### WHAT YOU HAVE TO DO
Search the listing for the string "measured". Copy every line that has it.

### RECORDS FOR THE EXERCISE
════
1. LaBiFe2O6 (R32): DFT-PBEsol energy of formation -1.85 eV/atom
2. InGa2AlO6 (Cm): SevenNet-l3i5 (machine-learned potential) energy of formation -2.04 eV/atom
3. PtPdNi2Si4 (Pm): DFT-PBEsol (remark: doubtful: it includes the strain energy of another functional's geometry) energy of formation -0.61 eV/atom
4. HfZr2NbO8 (P2/m): MACE-MPA-0 (machine-learned potential) energy of formation -3.25 eV/atom
5. RuIr2Si6 (P-3m1): DFT (LDA) (remark: doubtful: it includes the strain energy of another functional's geometry) energy of formation -0.47 eV/atom
6. InWN2 (P63/mmc): SevenNet-l3i5 (machine-learned potential) energy of formation -0.12 eV/atom
7. GaInO3 (Cm): DFT (LDA) (remark: doubtful: it includes the strain energy of another functional's geometry) energy of formation -1.93 eV/atom
8. CuSbS2 (R-3m): DFT-PBE energy of formation -0.09 eV/atom; vs measured: CuSbS2 (Pnma): formation enthalpy = -126.9 kJ/mol, or -0.3288 eV/atom (powder, 298 K, EMF with a Cu+ solid electrolyte)
9. NaPSeTe (R3m): DFT-r2SCAN (remark: doubtful: it includes the strain energy of another functional's geometry) energy of formation -0.34 eV/atom
10. Sr2ZrPbO6 (Fm-3m): DFT-PBEsol energy of formation -2.53 eV/atom
11. Sn3Ge3P8 (R3): DFT-r2SCAN energy of formation 0.19 eV/atom
12. orthorhombic RhGe: DFT-PBE energy of formation -0.54 eV/atom; vs measured: formation enthalpy = -110 kJ/mol (by direct synthesis calorimetry)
════
### ANSWER SECTION
8. CuSbS2 (R-3m): DFT-PBE energy of formation -0.09 eV/atom; vs measured: CuSbS2 (Pnma): formation enthalpy = -126.9 kJ/mol, or -0.3288 eV/atom (powder, 298 K, EMF with a Cu+ solid electrolyte)
12. orthorhombic RhGe: DFT-PBE energy of formation -0.54 eV/atom; vs measured: formation enthalpy = -110 kJ/mol (by direct synthesis calorimetry)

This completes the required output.